Similar to the comic books, Grills is a friend and neighbor of Clint, but he’s not a firefighter and a middle-aged white man. Unfortunately in the comic book, Grills meets a dark end by the Clown, an assassin sent to deal with Hawkeye. Hopefully, the series will keep this Grills safe.
The Disney Store
As Clint and Kate leave Moira’s apartment towards Bishop Securities, the Disney Store was prominent in the background as they were walking through Times Square. This really isn’t a big deal, but since Marvel is owned by Disney, it was a funny moment especially given the unfortunate fact that Disney has shut down most of their brick and mortar stores.
In the second episode, Kate receives a call from a Detective Caudle asking her about her whereabouts during the fire in her apartment. Although his introduction is brief, Caudle is an important ally for Kate in the comic books. He is her contact in the Santa Monica Police Department as she keeps meddling in his cases. Maybe when all of this mess is over, Kate could begin her partnership with Caudle.
After Clint is kidnapped by the Tracksuit Mafia, Kate turns on her tracker to find Clint’s whereabouts. She enters her username “Bishop112012”. It looks like random numbers, but it’s an homage to Matt Fraction’s first cover date (November, 2012) for Hawkeye Vol 4 #2, which marks Kate Bishop’s and Lucky’s first appearance in this storyline.
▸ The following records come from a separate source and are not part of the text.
K3CsFr2Cl6 (C2/m) / PBEsol / isotropic shear modulus μ (Hill approximation) 7.69 GPa / Hill Young's modulus EH 19.84 GPa / ν_VRH 0.289 / polycrystalline longitudinal sound velocity 2.733 km s⁻¹ / transverse sound velocity vt of the polycrystalline aggregate 1.488 km s⁻¹
Hg4CdSe5 (Imm2) / PBEsol / isotropic shear modulus μ (Hill approximation) 14.48 GPa / Hill Young's modulus EH 39.72 GPa / ν_VRH 0.372 / polycrystalline longitudinal sound velocity 3.058 km s⁻¹ / transverse sound velocity vt of the polycrystalline aggregate 1.383 km s⁻¹ / Debye temperature from elastic constants 151.6 K
HgNb2Cl6 (C2/m) / rVV10 / isotropic shear modulus μ (Hill approximation) 9.47 GPa / Hill Young's modulus EH 24.92 GPa / ν_VRH 0.316
PbSi3Ge4 (P3m1) / PET-OMat-S (machine-learned potential) / isotropic shear modulus μ (Hill approximation) 32.13 GPa / Hill Young's modulus EH 81.15 GPa / elastic stiffness coefficient c11 98.63 GPa / elastic stiffness coefficient c12 31.46 GPa / elastic stiffness coefficient c13 36.54 GPa / elastic stiffness coefficient c33 107.7 GPa
RuNbTi3 (R3m) / PET-OMat-S (machine-learned potential) / isotropic shear modulus μ (Hill approximation) 49.84 GPa / Hill Young's modulus EH 133.8 GPa / maximum zone-centre vibrational frequency of the computational cell 235.1 cm^-1 / enthalpy of mixing ΔH_mix from the R-3m end members Ti4Ru and Nb4Ru -2.864 meV per atom / ν_VRH 0.343 / polycrystalline longitudinal sound velocity 5.500 km s⁻¹
AlGaSc2N4 (P3m1) / PET-OMAD-S (machine-learned potential) / isotropic shear modulus μ (Hill approximation) 60.35 GPa / Hill Young's modulus EH 160.7 GPa / elastic stiffness coefficient c11 252.3 GPa / elastic stiffness coefficient c12 115.3 GPa / elastic stiffness coefficient c13 122.2 GPa / elastic stiffness coefficient c33 210.8 GPa
TiNb2AlC2 (P3m1) / PET-OMat-S (machine-learned potential) / isotropic shear modulus μ (Hill approximation) 119.4 GPa / Hill Young's modulus EH 292.8 GPa / elastic stiffness coefficient c11 331.5 GPa / elastic stiffness coefficient c12 91.63 GPa / elastic stiffness coefficient c13 113.1 GPa / elastic stiffness coefficient c33 305.1 GPa
Mg2PbGeP4 (I-4) / MACE-MPA-0 (machine-learned potential) / isotropic shear modulus μ (Hill approximation) 18.74 GPa / Hill Young's modulus EH 51.22 GPa / elastic stiffness coefficient c11 81.65 GPa / elastic stiffness coefficient c12 56.01 GPa / elastic stiffness coefficient c13 55.79 GPa / elastic stiffness coefficient c33 79.55 GPa
W5TiSi4 (P4/mmm) / MACE-MPA-0 (machine-learned potential) / isotropic shear modulus μ (Hill approximation) 81.13 GPa / Hill Young's modulus EH 220.6 GPa / elastic stiffness coefficient c11 388.0 GPa / elastic stiffness coefficient c12 176.1 GPa / elastic stiffness coefficient c13 199.4 GPa / elastic stiffness coefficient c33 442.5 GPa
stannite HgCu2GeTe4 (I-42m) / PBEsol / isotropic shear modulus μ (Hill approximation) 21.20 GPa / Hill Young's modulus EH 56.24 GPa / elastic stiffness coefficient c11 72.75 GPa / elastic stiffness coefficient c12 45.18 GPa / elastic stiffness coefficient c13 45.18 GPa / elastic stiffness coefficient c33 69.24 GPa
AuKBr2 (P63/mmc) / PBEsol / isotropic shear modulus μ (Hill approximation) 1.24 GPa / Hill Young's modulus EH 3.56 GPa / elastic stiffness coefficient c11 9.89 GPa / elastic stiffness coefficient c12 6.48 GPa / elastic stiffness coefficient c13 8.98 GPa
Au2HgGeS2Se2 (C2) / PET-OMat-S+D3(BJ) (machine-learned potential) / isotropic shear modulus μ (Hill approximation) 9.43 GPa / Hill Young's modulus EH 24.82 GPa / ν_VRH 0.317 / polycrystalline longitudinal sound velocity 2.135 km s⁻¹ / transverse sound velocity vt of the polycrystalline aggregate 1.106 km s⁻¹ / Debye temperature from elastic constants 127.9 K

At the end of the second episode, we are introduced to Maya Lopez aka Echo (Alaqua Cox), who seems to be leading the Tracksuit Mafia. When Ivan tells her they caught both Clint and Kate, she acknowledges him and turns back to the speakers as she’s feeling the vibrations. The character, who is deaf, is known in the comics as the first Ronin, a skilled fighter with photographic reflexes, similar to Taskmaster. She is also the adopted daughter of Wilson Fisk aka Kingpin.
Although it appears she may have villainous ties in Hawkeye, the character is getting her own spin-off show, so a heel-to-face turn is expected. It’ll be interesting how they portray this character and if she will take on the mantle as Ronin.